Of course, one has to realize just how LOOOOOOONG I've been at it, received my first tape recorder for Christmas at the tender age of around 8, started making home recordings of our family ensembles, etc. and had the nerve to attempt "on location" recordings at church within the first year of having that device.

Wasn't long before I wanted more. Stereo deck with the magic of "Sound on Sound" was next, that led kind of naturally into early attempts at multitracking.

Then along came the intense interest in the Electric Guitar that hit my generation so hard by the latter half of the 60s or so. Being a young ham radio enthusiast, the concept of home brewing various bits of electrical/electronics gear was a natural, often converting audio devices designed and built with other intent into Electric Guitar oriented stuff. While in high school, "built" my own two twelve twin amplifier that utilized a tube chassis power amp strip that came out of an old Wurlitzer jukebox. Also found this old 30s or 40s vintage Master Intercom station in someone's trash that turned into a single-ended and wonderful sounding Fender Champ "tweed" class of guitar amp rather easily by tapping into the center lug of its Volume Control with nothing more than a 1/4" jack and a .1mfd coupling cap. That little thing wailed, wish I still had it now. About 5W of low fidelity (no negative feedback in the circuit) overdrive into the built in ~5" round speaker that had the old electromagnetic magnet that also served as power supply filter choke. And the wooden louvered intercom cabinet. Big row of leaf switches across the bottom switched in the screw terminals on the back that were supposed to go to the Remote intercom stations, which I did not have and did not need.

Then there was the day that I accidentally discovered the fuzzbox/overdrive sound. One first has to understand that there was once a time when the music stores and catalogs were not filled with stompboxes and I don't think the term, "fuzzbox" much less "distortion pedal" existed yet. But for some reason I took that first mono tape recorder, tube driven, of course, off the shelf and plugged one of my electric guitars into the mic jack, simply because the mic jack on that old recorder was also a 1/4" phone, I guess. But the recorder itself had no provision for monitoring the input, so I heard nothing. For some reason, I remembered that one of the Output jacks at the back of the recorder would output audio while the recorder was in Record mode. So I used the RCA output at back and a 1/4" plug at the other end of a cable to jack the output of that tape recorder into the input of one of my guitar amps, by then a real Fender Twin.

And -- spent the rest of the afternoon in my own festival of glorious, overdriven guitar sounds.

I somehow ended up figuring out that the audio output transformer of the tape recorder needed a load across it that was lower impedance than the input to the guitar amp (understatement there, the Twin had in input imepdance in the megohm vicinity) and, lacking a "proper" 4 to 10 ohm Wirewound resistor for such in my junkboxes, placed a 6V automobile tailight bulb across instead.
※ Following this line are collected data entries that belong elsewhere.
Relaxed point defects in Fe2CoSn (F-43m)

Each is one defect in a periodic cell, named by the atoms that it adds and removes. Nearby atoms may have rearranged, and its site needn't be the most stable one. Unless it was free, the lattice is the bulk crystal's, which may come from another functional.

V in place of one Fe atom (Co16Fe31Sn16V, net moment 96.9 μB), relaxed in r2SCAN:
64
Lattice="-5.9715 5.9715 -5.9715 5.9715 5.9715 -5.9715 5.9715 -5.9715 -5.9715" pbc="T T T"
Fe 4.466 4.465 -16.404
Co 3.014 3.012 -14.952
Fe 5.963 2.981 -14.92
Fe 2.983 5.961 -14.92
Sn 1.547 1.545 -13.485
Fe 4.482 1.494 -13.433
Sn 7.463 1.488 -13.428
Fe 1.495 4.481 -13.433
Sn 4.489 4.488 -13.429
Sn 1.49 7.461 -13.428
V 0.005 0.002 -11.941
Co 2.961 0.002 -11.942
Fe 5.975 0.002 -11.942
Co 8.989 0.002 -11.942
Co 0.004 2.96 -11.942
Fe 2.997 2.995 -11.929
Co 5.975 2.988 -11.942
Fe 0.004 5.974 -11.942
Co 2.99 5.974 -11.942
Co 0.004 8.987 -11.942
Fe 4.482 -1.489 -10.45
Sn 7.463 -1.484 -10.455
Sn 4.487 1.488 -10.455
Fe 7.468 1.494 -10.45
Fe -1.488 4.481 -10.45
Sn 1.49 4.485 -10.455
Sn -1.482 7.461 -10.456
Fe 1.495 7.466 -10.45
Sn 1.547 -1.541 -10.399
Sn -1.539 1.545 -10.399
Fe 1.513 1.512 -10.432
Fe 4.484 4.482 -10.449
Fe 5.963 -2.976 -8.963
Co 0.004 0.002 -8.984
Co 5.975 0.002 -8.956
Co 2.966 2.965 -8.979
Fe 5.988 2.981 -8.963
Fe -2.975 5.961 -8.963
Co 0.004 5.974 -8.956
Fe 2.982 5.986 -8.963
Co 3.014 -3.008 -8.932
Fe 2.997 0.015 -8.949
Co -3.006 3.012 -8.932
Fe 0.016 2.995 -8.949
Fe 4.466 -4.46 -7.479
Fe 1.495 -1.489 -7.463
Sn 4.489 -1.485 -7.456
Fe -1.488 1.494 -7.463
Sn 1.49 1.488 -7.458
Fe 4.484 1.495 -7.462
Sn 4.433 4.431 -7.512
Fe -4.458 4.464 -7.479
Sn -1.484 4.488 -7.456
Fe 1.497 4.482 -7.462
Fe 2.982 -2.976 -5.983
Fe 0.004 0.002 -5.97
Co 2.99 0.002 -5.97
Fe -2.975 2.981 -5.983
Co 0.004 2.988 -5.97
Fe 2.982 2.981 -5.958
Sn 1.49 -1.484 -4.482
Sn -1.482 1.488 -4.483
Fe 1.495 1.494 -4.478
Co 0.004 0.002 -2.957

V in place of one Co atom (Co15Fe32Sn16V, net moment 98.5 μB), relaxed in r2SCAN:
64
Lattice="-5.9715 5.9715 -5.9715 5.9715 5.9715 -5.9715 5.9715 -5.9715 -5.9715" pbc="T T T"
Fe 4.48 4.48 -16.419
Co 5.96 5.96 -14.941
Sn 1.5 1.5 -13.437
Sn 4.472 4.472 -13.437
Fe 7.463 4.476 -13.435
Fe 4.476 7.463 -13.435
Co 5.983 2.998 -11.954
Co 2.998 5.983 -11.954
Fe 0.021 0.021 -11.922
Co 8.945 0.011 -11.932
Fe 2.986 2.986 -11.904
Fe 5.951 5.951 -11.922
Co 0.011 8.945 -11.932
Sn 4.537 1.435 -10.508
Fe 1.478 1.478 -10.465
Fe 7.467 1.492 -10.451
Sn 1.435 4.537 -10.508
Fe 4.493 4.493 -10.465
Fe 1.492 7.467 -10.451
Sn 1.5 -1.494 -10.443
Sn -1.494 1.5 -10.443
Sn 7.465 4.472 -10.443
Sn 4.472 7.465 -10.443
Fe 2.986 0.039 -8.957
Fe 8.957 0 -8.957
Fe 0.039 2.986 -8.957
V 2.986 2.986 -8.957
Fe 5.933 2.986 -8.957
Fe 2.986 5.933 -8.957
Fe 0 8.957 -8.957
Co 5.983 -0.011 -8.945
Co -0.011 5.983 -8.945
Fe 4.48 -4.476 -7.463
Sn 4.472 -1.494 -7.471
Fe 7.463 -1.492 -7.467
Fe 4.493 1.478 -7.45
Sn 7.465 1.5 -7.471
Fe -4.476 4.48 -7.463
Sn -1.494 4.472 -7.471
Fe 1.478 4.493 -7.45
Fe -1.492 7.463 -7.467
Sn 1.5 7.465 -7.471
Sn 1.435 1.435 -7.406
Sn 4.537 4.537 -7.406
Fe 2.986 -2.986 -5.972
Co 5.96 -2.998 -5.983
Co 2.998 -0.011 -5.96
Fe 5.951 0.021 -5.992
Fe -2.986 2.986 -5.972
Co -0.011 2.998 -5.96
Fe 2.986 2.986 -6.01
Co -2.998 5.96 -5.983
Fe 0.021 5.951 -5.992
Fe 4.476 -1.492 -4.48
Fe 1.492 1.492 -4.476
Sn 4.472 1.5 -4.478
Fe -1.492 4.476 -4.48
Sn 1.5 4.472 -4.478
Co 2.986 -2.986 -2.986
Co 0.011 0.011 -2.998
Fe 2.986 0 -2.986
Co -2.986 2.986 -2.986
Fe 0 2.986 -2.986
Co 2.986 2.986 -2.986

V in place of one Sn atom (Co16Fe32Sn15V, net moment 101.2 μB), relaxed in r2SCAN:
64
Lattice="-5.9715 5.9715 -5.9715 5.9715 5.9715 -5.9715 5.9715 -5.9715 -5.9715" pbc="T T T"
Fe 4.484 4.482 -16.421
Fe 4.481 1.495 -13.435
Fe 1.497 4.48 -13.435
Sn 4.482 4.48 -13.436
Co 2.994 0.01 -11.934
Fe 5.973 0.008 -11.936
Co 0.011 2.992 -11.934
Fe 2.984 2.982 -11.94
Co 5.98 2.982 -11.946
Fe 8.955 2.986 -11.936
Fe 0.01 5.972 -11.936
Co 2.984 5.978 -11.945
Fe 2.988 8.953 -11.936
Fe 7.473 1.491 -10.453
Sn 10.461 1.478 -10.466
Fe 1.493 7.47 -10.452
Sn 1.48 10.46 -10.465
Fe 4.481 -1.491 -10.449
Fe 1.502 1.501 -10.443
Sn 4.49 1.514 -10.43
Fe -1.49 4.48 -10.449
Sn 1.515 4.489 -10.43
Fe 4.484 4.481 -10.448
Sn 7.451 4.474 -10.434
Sn 4.476 7.45 -10.434
Co 0.011 0.009 -8.952
Fe 2.984 0.003 -8.962
Co 5.98 -0.002 -8.961
Fe 8.955 0.008 -8.957
Fe 0.004 2.982 -8.962
Co 0 5.978 -8.961
Fe 0.01 8.953 -8.957
Co 3.041 3.041 -8.903
Fe 5.885 3.081 -8.863
Fe 3.083 5.882 -8.863
Co 5.924 5.923 -8.905
Fe 4.484 -4.477 -7.462
Fe 1.497 -1.491 -7.464
Sn 4.482 -1.493 -7.464
Fe -1.49 1.495 -7.464
Sn 1.514 1.513 -7.455
Fe 4.484 1.496 -7.463
Sn 7.451 1.51 -7.47
Fe -4.475 4.481 -7.462
Sn -1.492 4.48 -7.464
Fe 1.497 4.482 -7.462
V 4.485 4.482 -7.462
Sn 1.512 7.449 -7.47
Fe 3.083 3.081 -6.062
Fe 5.886 5.884 -6.06
Fe 0.01 0.008 -5.972
Co 2.985 -0.001 -5.966
Co 0 2.984 -5.966
Co 5.924 3.038 -6.021
Co 3.04 5.922 -6.021
Fe 1.494 1.492 -4.474
Sn 4.476 1.51 -4.494
Sn 1.512 4.474 -4.494
Co 2.991 -2.99 -2.991
Fe 2.988 0.008 -2.991
Co -2.988 2.989 -2.99
Fe 0.01 2.987 -2.991
Co 2.984 2.983 -2.984
Sn 1.48 1.479 -1.484
Relaxed structures from a DFT study of an adlayer of cod on Rh(211)

They can include metastable forms and reference structures, such as a clean host or a free molecule. Learned potentials proposed many of the starting structures, and made any amorphous part.

A slab (C48H72Rh120), relaxed in rev-vdW-DF2 with the first 60 atoms held:
240
Lattice="13.4753 0 0 -2.6951 13.2031 0 0 0 27.5" pbc="T T F"
Rh 6.738 0 6
Rh -0.27 1.32 6
Rh 6.199 2.641 6
Rh -0.808 3.961 6
Rh 5.66 5.281 6
Rh -1.347 6.601 6
Rh 5.121 7.922 6
Rh -1.887 9.242 6
Rh 4.582 10.562 6
Rh -2.426 11.883 6
Rh 2.156 0.44 6.778
Rh 8.624 1.76 6.778
Rh 1.617 3.081 6.778
Rh 8.085 4.401 6.778
Rh 1.078 5.721 6.778
Rh 7.546 7.042 6.778
Rh 0.539 8.362 6.778
Rh 7.007 9.682 6.778
Rh 0 11.002 6.778
Rh 6.468 12.323 6.778
Rh 11.05 0.88 7.556
Rh 4.043 2.2 7.556
Rh 10.511 3.521 7.556
Rh 3.504 4.841 7.556
Rh 9.972 6.161 7.556
Rh 2.965 7.482 7.556
Rh 9.433 8.802 7.556
Rh 2.426 10.122 7.556
Rh 8.894 11.443 7.556
Rh 1.887 12.763 7.556
Rh 0 0 8.334
Rh 6.468 1.32 8.334
Rh -0.539 2.641 8.334
Rh 5.929 3.961 8.334
Rh -1.078 5.281 8.334
Rh 5.39 6.601 8.334
Rh -1.617 7.922 8.334
Rh 4.851 9.242 8.334
Rh -2.156 10.562 8.334
Rh 4.312 11.883 8.334
Rh 8.894 0.44 9.112
Rh 1.887 1.76 9.112
Rh 8.355 3.081 9.112
Rh 1.347 4.401 9.112
Rh 7.816 5.721 9.112
Rh 0.808 7.042 9.112
Rh 7.277 8.362 9.112
Rh 0.27 9.682 9.112
Rh 6.738 11.002 9.112
Rh -0.269 12.323 9.112
Rh 4.312 0.88 9.89
Rh 10.78 2.2 9.89
Rh 3.773 3.521 9.89
Rh 10.241 4.841 9.89
Rh 3.234 6.161 9.89
Rh 9.702 7.482 9.89
Rh 2.695 8.802 9.89
Rh 9.163 10.122 9.89
Rh 2.156 11.443 9.89
Rh 8.624 12.763 9.89
Rh 6.189 2.636 10.639
Rh 12.113 6.599 10.649
Rh 11.574 9.243 10.648
Rh 4.561 10.558 10.645
Rh 11.025 11.884 10.646
Rh 4.03 13.199 10.647
Rh 13.172 1.313 10.68
Rh 12.644 3.953 10.65
Rh 5.632 5.281 10.652
Rh 5.087 7.915 10.669
Rh 2.137 0.427 11.399
Rh 8.619 1.751 11.404
Rh 1.59 3.069 11.406
Rh 8.064 4.396 11.397
Rh 1.059 5.724 11.403
Rh 7.525 7.043 11.376
Rh 0.535 8.362 11.4
Rh 6.99 9.678 11.392
Rh -0.02 11.002 11.413
Rh 6.456 12.324 11.398
Rh 4.06 2.187 12.174
Rh 10.52 3.515 12.219
Rh 3.495 4.842 12.214
Rh 9.973 6.175 12.182
Rh 9.454 8.794 12.216
Rh 2.442 10.108 12.196
Rh 8.894 11.451 12.21
Rh 1.871 12.791 12.193
Rh 11.052 0.875 12.307
Rh 2.968 7.481 12.284
Rh 6.483 1.318 13.007
Rh 12.916 2.648 13.03
Rh 5.929 3.957 12.993
Rh -1.077 5.286 13.014
Rh 5.381 6.607 13.045
Rh -1.607 7.919 12.979
Rh 4.844 9.251 13.021
Rh -2.145 10.579 12.991
Rh 4.32 11.881 12.995
Rh 10.775 13.198 13.038
Rh 7.776 5.722 13.63
Rh 8.858 0.423 13.707
Rh 1.842 1.76 13.671
Rh 8.308 3.074 13.69
Rh 1.295 4.39 13.693
Rh 0.781 7.038 13.711
Rh 7.223 8.37 13.664
Rh 0.262 9.684 13.68
Rh 6.71 10.979 13.677
Rh -0.322 12.365 13.8
Rh 3.718 3.503 14.356
Rh 10.169 4.829 14.393
Rh 9.105 10.123 14.418
Rh 2.151 11.426 14.371
Rh 4.441 0.837 14.59
Rh 10.664 2.231 14.574
Rh 3.147 6.095 14.573
Rh 9.674 7.45 14.64
Rh 2.654 8.827 14.569
Rh 8.554 12.689 14.602
H -1.363 8.576 15.365
H 1.38 1.362 15.668
H 7.42 6.326 15.808
H 10.407 10.037 15.837
C 11.284 8.13 15.942
H 1.336 11.342 15.926
C -0.183 12.732 15.923
H 6.261 2.282 15.99
H 9.234 4.929 16.028
H 4.237 3.305 16.133
H -0.832 11.854 16.124
C 1.262 12.498 16.094
C 8.324 6.818 16.205
C 10.152 8.971 16.155
C 5.443 1.624 16.314
C 4.129 2.184 16.251
H 11.384 4.168 16.339
C 9.495 6.009 16.278
H -1.071 6.382 16.324
H 12.942 1.571 16.449
C 11.401 3.073 16.386
H 2.668 4.197 16.42
H 3.31 10.714 16.436
H 7.771 10.747 16.408
C 7.721 11.846 16.403
H 8.846 0.148 16.484
C 1.952 0.818 16.474
H 5.504 4.538 16.533
C 2.61 5.278 16.527
C 3.368 9.62 16.458
H 5.573 11.697 16.525
H 0.06 3.22 16.559
C 3.84 5.987 16.592
H 5.066 8.249 16.639
C 10.192 2.401 16.718
C 2.158 8.898 16.662
H 7.223 8.532 16.784
C 8.912 12.54 16.762
H 6.718 0.034 16.866
C 12.724 2.551 16.888
H 5.936 6.2 16.879
C 11.699 7.028 16.877
C 6.379 12.351 16.891
H 10.334 1.366 17.016
H 3.726 6.989 16.996
H 2.318 7.862 16.951
H 5.426 9.919 17.012
H 11.437 0.367 17.06
C 2.924 1.815 17.095
C 5.165 5.44 17.062
H 0.062 8.802 17.138
C 4.651 9.148 17.115
H 1.175 0.609 17.223
C 8.058 7.933 17.178
H 0.675 10.44 17.215
C 5.826 0.536 17.267
H 2.342 2.727 17.286
H 0.642 4.907 17.325
H 1.024 6.616 17.272
H 8.759 3.962 17.384
C 10.52 6.193 17.367
C 9.267 8.853 17.383
C 0.945 9.396 17.409
H 10.397 11.026 17.402
C 2.007 12.723 17.42
H 8.19 2.301 17.519
C 1.463 5.628 17.456
C 9.087 2.938 17.602
H 8.874 9.834 17.646
H 10.889 5.219 17.698
H -1.222 7.439 17.744
C 9.992 12.003 17.675
H 10.848 12.687 17.678
H 2.435 11.77 17.756
H 3.24 1.483 18.095
H 6.115 0.966 18.249
H 7.716 7.517 18.15
H 1.295 13.004 18.209
H 10.048 6.633 18.258
H 9.876 8.548 18.25
C 12.671 2.407 18.438
C 6.409 12.427 18.444
C 5.117 5.198 18.601
C 4.367 8.869 18.619
H 9.704 0.107 18.707
H 12.074 1.51 18.656
H 3.759 7.956 18.682
H 0.213 2.212 18.821
H 5.388 12.611 18.82
H 6.129 4.896 18.926
C 1.999 5.57 18.92
C 1.211 9.222 18.936
C 9.587 2.868 19.086
C 4.12 4.17 19.073
H 4.912 6.166 19.088
H 2.637 6.452 19.083
H 1.443 8.162 19.125
H 5.319 8.644 19.131
C 7.008 11.236 19.139
C 9.456 11.975 19.146
C 12.059 3.564 19.179
C 2.796 4.332 19.23
H 9.847 1.82 19.305
H 4.534 3.181 19.299
C 3.635 9.967 19.346
C 10.755 3.751 19.45
H 6.32 10.439 19.43
C 8.303 11.049 19.44
H 9.165 13.004 19.416
H -0.725 4.348 19.511
H 0.273 9.436 19.476
C 2.306 10.102 19.487
H 2.22 3.466 19.577
H 1.151 5.661 19.622
H 8.735 3.114 19.741
H 4.255 10.748 19.799
H 10.303 11.717 19.803
H 10.494 4.669 19.988
H 8.56 10.119 19.958
H 1.961 10.981 20.044

A slab (C48H72Rh120), relaxed in rev-vdW-DF2 with the first 60 atoms held:
240
Lattice="13.4753 0 0 -2.6951 13.2031 0 0 0 27.5" pbc="T T F"
Rh 6.738 0 6
Rh -0.27 1.32 6
Rh 6.199 2.641 6
Rh -0.808 3.961 6
Rh 5.66 5.281 6
Rh -1.347 6.601 6
Rh 5.121 7.922 6
Rh -1.887 9.242 6
Rh 4.582 10.562 6
Rh -2.426 11.883 6
Rh 2.156 0.44 6.778
Rh 8.624 1.76 6.778
Rh 1.617 3.081 6.778
Rh 8.085 4.401 6.778
Rh 1.078 5.721 6.778
Rh 7.546 7.042 6.778
Rh 0.539 8.362 6.778
Rh 7.007 9.682 6.778
Rh 0 11.002 6.778
Rh 6.468 12.323 6.778
Rh 11.05 0.88 7.556
Rh 4.043 2.2 7.556
Rh 10.511 3.521 7.556
Rh 3.504 4.841 7.556
Rh 9.972 6.161 7.556
Rh 2.965 7.482 7.556
Rh 9.433 8.802 7.556
Rh 2.426 10.122 7.556
Rh 8.894 11.443 7.556
Rh 1.887 12.763 7.556
Rh 0 0 8.334
Rh 6.468 1.32 8.334
Rh -0.539 2.641 8.334
Rh 5.929 3.961 8.334
Rh -1.078 5.281 8.334
Rh 5.39 6.601 8.334
Rh -1.617 7.922 8.334
Rh 4.851 9.242 8.334
Rh -2.156 10.562 8.334
Rh 4.312 11.883 8.334
Rh 8.894 0.44 9.112
Rh 1.887 1.76 9.112
Rh 8.355 3.081 9.112
Rh 1.347 4.401 9.112
Rh 7.816 5.721 9.112
Rh 0.808 7.042 9.112
Rh 7.277 8.362 9.112
Rh 0.27 9.682 9.112
Rh 6.738 11.002 9.112
Rh -0.269 12.323 9.112
Rh 4.312 0.88 9.89
Rh 10.78 2.2 9.89
Rh 3.773 3.521 9.89
Rh 10.241 4.841 9.89
Rh 3.234 6.161 9.89
Rh 9.702 7.482 9.89
Rh 2.695 8.802 9.89
Rh 9.163 10.122 9.89
Rh 2.156 11.443 9.89
Rh 8.624 12.763 9.89
Rh 6.177 2.631 10.649
Rh 12.644 3.956 10.645
Rh 5.632 5.281 10.642
Rh 11.568 9.233 10.646
Rh 4.557 10.552 10.643
Rh 11.031 11.879 10.644
Rh 4.022 13.196 10.646
Rh 13.181 1.316 10.658
Rh 12.11 6.597 10.652
Rh 5.091 7.913 10.668
Rh 2.139 0.439 11.383
Rh 8.621 1.749 11.399
Rh 1.6 3.076 11.399
Rh 8.058 4.386 11.398
Rh 1.058 5.72 11.404
Rh 7.523 7.03 11.392
Rh 0.523 8.351 11.405
Rh 6.979 9.672 11.396
Rh -0.02 10.993 11.396
Rh 6.442 12.317 11.403
Rh 4.057 2.191 12.241
Rh 10.522 3.526 12.218
Rh 3.507 4.85 12.202
Rh 9.971 6.159 12.184
Rh 9.432 8.794 12.215
Rh 2.428 10.124 12.213
Rh 8.898 11.439 12.184
Rh 1.89 12.774 12.196
Rh 11.06 0.871 12.253
Rh 2.957 7.486 12.27
Rh 0.019 0.005 13.014
Rh 6.479 1.314 12.967
Rh 12.932 2.649 13.008
Rh 5.94 3.968 12.988
Rh -1.069 5.278 13.018
Rh 5.394 6.599 13.035
Rh 11.855 7.928 13.022
Rh 4.838 9.24 13.016
Rh -2.152 10.556 12.993
Rh 4.319 11.879 13.007
Rh -0.274 12.344 13.649
Rh 8.904 0.415 13.704
Rh 1.852 1.76 13.673
Rh 8.354 3.075 13.692
Rh 1.326 4.389 13.692
Rh 7.788 5.704 13.693
Rh 0.769 7.026 13.71
Rh 7.236 8.335 13.684
Rh 0.237 9.68 13.695
Rh 6.694 10.988 13.691
Rh 3.69 3.518 14.426
Rh 10.19 4.83 14.416
Rh 9.063 10.049 14.409
Rh 2.087 11.44 14.407
Rh 10.769 2.215 14.526
Rh 3.22 6.144 14.522
Rh 9.666 7.491 14.489
Rh 8.659 12.677 14.494
Rh 2.601 8.822 14.556
Rh 4.304 0.887 14.74
H 7.076 1.336 15.16
H 5.706 3.209 15.545
C 6.201 1.171 15.824
H -1.504 12.299 15.865
H -0.949 7.087 15.959
H 11.221 10.711 15.975
H -0.002 1.617 16.131
C 5.373 2.29 16.071
H 5.283 8.556 16.1
H 2.025 0.663 16.237
C 3.454 9.757 16.247
H 5.524 10.289 16.238
H 3.268 10.844 16.222
H 0.744 11.908 16.22
C 9.83 12.339 16.237
C 11.693 2.861 16.335
H 10.449 5.547 16.33
H 8.965 10.389 16.291
C 8.679 11.495 16.31
H 0.312 3.318 16.4
C 9.768 6.442 16.351
C 10.489 7.672 16.426
C -2.282 11.73 16.405
H 4.287 12.481 16.366
C 3.072 0.794 16.519
H 11.501 3.93 16.49
H 3.219 4.186 16.458
C 2.963 5.263 16.46
C 4.077 6.145 16.477
C 1.238 12.864 16.484
H 5.792 4.805 16.552
H 6.164 6.517 16.613
C 4.895 9.458 16.602
C 10.609 1.999 16.656
C -0.362 2.496 16.69
C -1.516 7.633 16.738
C 2.366 8.986 16.744
C 6.416 0.094 16.849
H 12.448 0.09 16.762
H 3.862 7.147 16.836
H -1.109 8.655 16.761
H 10.868 0.962 16.874
H 1.186 6.422 16.919
H 9.956 8.479 16.945
H 7.985 5.394 16.975
C 5.44 5.764 16.954
H 2.599 7.971 17.051
H 9.206 3.501 17.317
H 1.06 4.719 17.341
C 1.755 5.57 17.322
C 8.632 6.219 17.309
H 7.006 12.555 17.256
H 8.599 1.846 17.448
C 4.73 2.472 17.424
H 2.57 2.684 17.361
H 8.014 7.13 17.38
H 0.973 10.528 17.426
H 6.985 10.801 17.429
C 7.648 11.673 17.413
C 2.405 12.775 17.439
C 3.315 1.89 17.52
C 9.502 2.469 17.555
H 4.671 3.536 17.641
H 7.071 0.476 17.659
C 1.355 9.542 17.713
H 2.554 11.736 17.729
H 0.483 8.88 17.787
H 12 5.812 17.905
C -1.989 11.684 17.931
C -1.323 6.888 18.097
C 4.999 9.276 18.14
H -0.92 11.465 18.088
H 5.391 2.053 18.201
C -0.319 2.208 18.218
H 4.853 0.096 18.376
H 12.677 1.23 18.38
H -0.279 6.999 18.422
H 4.442 8.362 18.39
H 6.053 9.09 18.417
H -2.168 12.686 18.357
H 3.12 1.5 18.54
H 0.727 2.104 18.549
H 9.937 5.022 18.501
C 5.448 5.757 18.526
C 10.661 10.63 18.62
C 9.24 5.851 18.686
H 2.76 6.865 18.723
H 6.47 5.508 18.845
C 2.235 5.899 18.762
H 11.184 9.687 18.785
C 8.389 11.784 18.774
H 8.92 12.748 18.81
H 5.278 6.791 18.861
C 10.014 2.348 19.028
C 4.436 10.395 18.966
C 9.366 10.658 18.975
C 12.456 3.22 19.087
H 10.304 1.294 19.185
C 11.243 7.334 19.211
C 1.988 9.595 19.15
H 5.13 11.199 19.235
C 4.497 4.842 19.276
H 8.448 5.448 19.339
C 11.156 3.261 19.431
C 3.158 4.891 19.383
H 1.357 6.041 19.416
C 9.982 6.927 19.433
H 2.271 8.567 19.422
H 8.952 9.735 19.401
C 3.166 10.517 19.39
H -0.383 4.012 19.501
H 7.648 11.797 19.591
H 9.164 2.535 19.707
H 4.989 4.031 19.824
H 1.181 9.877 19.848
H 11.654 8.081 19.899
H 2.681 4.111 19.987
H 2.938 11.406 19.987
H 10.877 4.072 20.111
H 9.448 7.384 20.274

Didn't know it, but the filament of that bulb is what added a bit of ersatz Audio Compression.

That tape recorder ended up going to gigs. I would try to hide it on the floor behind the Twin. Driven with humbuckers, the strange and new world of that "Cream" sound was finally mine.

But I digress. As usual.

I don't know how people who cannot handle a VTVM, DMM, 'Scope and a soldering iron get things done in their studios. But I never could figure out Hammond Organ ownership without those skills either *grin*. To me that's half the fun.